** About this exercise **
From the entries below, transcribe exactly the lines between the line holding "Ti₂TaMoSe₈; #25; (010)" and the line holding "MgGeO₃; #8; -;", inclusive; skip all other lines.

** Provided information **
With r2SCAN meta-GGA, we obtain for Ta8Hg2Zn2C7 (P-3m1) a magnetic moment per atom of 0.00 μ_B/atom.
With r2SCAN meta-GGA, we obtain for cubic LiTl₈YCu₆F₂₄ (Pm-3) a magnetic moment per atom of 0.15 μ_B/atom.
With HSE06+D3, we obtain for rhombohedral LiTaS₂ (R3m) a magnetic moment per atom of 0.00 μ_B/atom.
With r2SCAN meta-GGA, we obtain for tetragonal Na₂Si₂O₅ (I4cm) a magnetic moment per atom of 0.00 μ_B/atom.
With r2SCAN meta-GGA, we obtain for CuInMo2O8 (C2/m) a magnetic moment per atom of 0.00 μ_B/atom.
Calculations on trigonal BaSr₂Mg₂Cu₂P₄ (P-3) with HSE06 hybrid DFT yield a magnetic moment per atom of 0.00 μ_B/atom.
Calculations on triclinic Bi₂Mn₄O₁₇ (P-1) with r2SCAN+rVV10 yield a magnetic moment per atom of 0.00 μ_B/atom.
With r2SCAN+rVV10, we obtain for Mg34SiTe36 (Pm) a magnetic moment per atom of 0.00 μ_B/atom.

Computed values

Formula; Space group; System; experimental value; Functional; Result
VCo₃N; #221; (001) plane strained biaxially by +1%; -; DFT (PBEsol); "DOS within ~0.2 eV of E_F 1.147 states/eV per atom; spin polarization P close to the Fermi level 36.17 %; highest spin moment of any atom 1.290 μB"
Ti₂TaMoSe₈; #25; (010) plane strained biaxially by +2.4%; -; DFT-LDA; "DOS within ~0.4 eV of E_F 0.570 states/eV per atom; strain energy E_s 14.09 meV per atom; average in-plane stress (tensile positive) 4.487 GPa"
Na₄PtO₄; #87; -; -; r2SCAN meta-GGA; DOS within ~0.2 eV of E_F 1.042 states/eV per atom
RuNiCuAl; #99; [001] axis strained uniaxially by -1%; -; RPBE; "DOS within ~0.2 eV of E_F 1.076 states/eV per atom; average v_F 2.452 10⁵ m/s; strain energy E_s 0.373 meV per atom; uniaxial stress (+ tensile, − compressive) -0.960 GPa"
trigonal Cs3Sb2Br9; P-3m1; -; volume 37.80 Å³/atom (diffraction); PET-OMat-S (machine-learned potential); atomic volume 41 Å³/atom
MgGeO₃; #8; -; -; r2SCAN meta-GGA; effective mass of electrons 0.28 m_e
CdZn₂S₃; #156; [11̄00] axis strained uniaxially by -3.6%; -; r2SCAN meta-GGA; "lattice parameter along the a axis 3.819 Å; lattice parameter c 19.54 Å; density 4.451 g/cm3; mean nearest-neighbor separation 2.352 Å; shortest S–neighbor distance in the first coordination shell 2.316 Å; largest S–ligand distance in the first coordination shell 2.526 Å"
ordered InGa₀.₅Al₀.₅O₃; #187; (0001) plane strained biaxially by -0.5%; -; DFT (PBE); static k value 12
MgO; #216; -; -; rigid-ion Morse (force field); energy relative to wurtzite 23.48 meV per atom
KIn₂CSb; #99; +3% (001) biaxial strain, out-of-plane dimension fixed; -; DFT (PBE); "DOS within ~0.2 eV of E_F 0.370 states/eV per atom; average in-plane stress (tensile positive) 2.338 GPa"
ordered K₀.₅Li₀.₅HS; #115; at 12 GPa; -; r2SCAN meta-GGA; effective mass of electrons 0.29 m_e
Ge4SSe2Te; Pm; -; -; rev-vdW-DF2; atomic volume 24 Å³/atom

** Response **
Ti₂TaMoSe₈; #25; (010) plane strained biaxially by +2.4%; -; DFT-LDA; "DOS within ~0.4 eV of E_F 0.570 states/eV per atom; strain energy E_s 14.09 meV per atom; average in-plane stress (tensile positive) 4.487 GPa"
Na₄PtO₄; #87; -; -; r2SCAN meta-GGA; DOS within ~0.2 eV of E_F 1.042 states/eV per atom
RuNiCuAl; #99; [001] axis strained uniaxially by -1%; -; RPBE; "DOS within ~0.2 eV of E_F 1.076 states/eV per atom; average v_F 2.452 10⁵ m/s; strain energy E_s 0.373 meV per atom; uniaxial stress (+ tensile, − compressive) -0.960 GPa"
trigonal Cs3Sb2Br9; P-3m1; -; volume 37.80 Å³/atom (diffraction); PET-OMat-S (machine-learned potential); atomic volume 41 Å³/atom
MgGeO₃; #8; -; -; r2SCAN meta-GGA; effective mass of electrons 0.28 m_e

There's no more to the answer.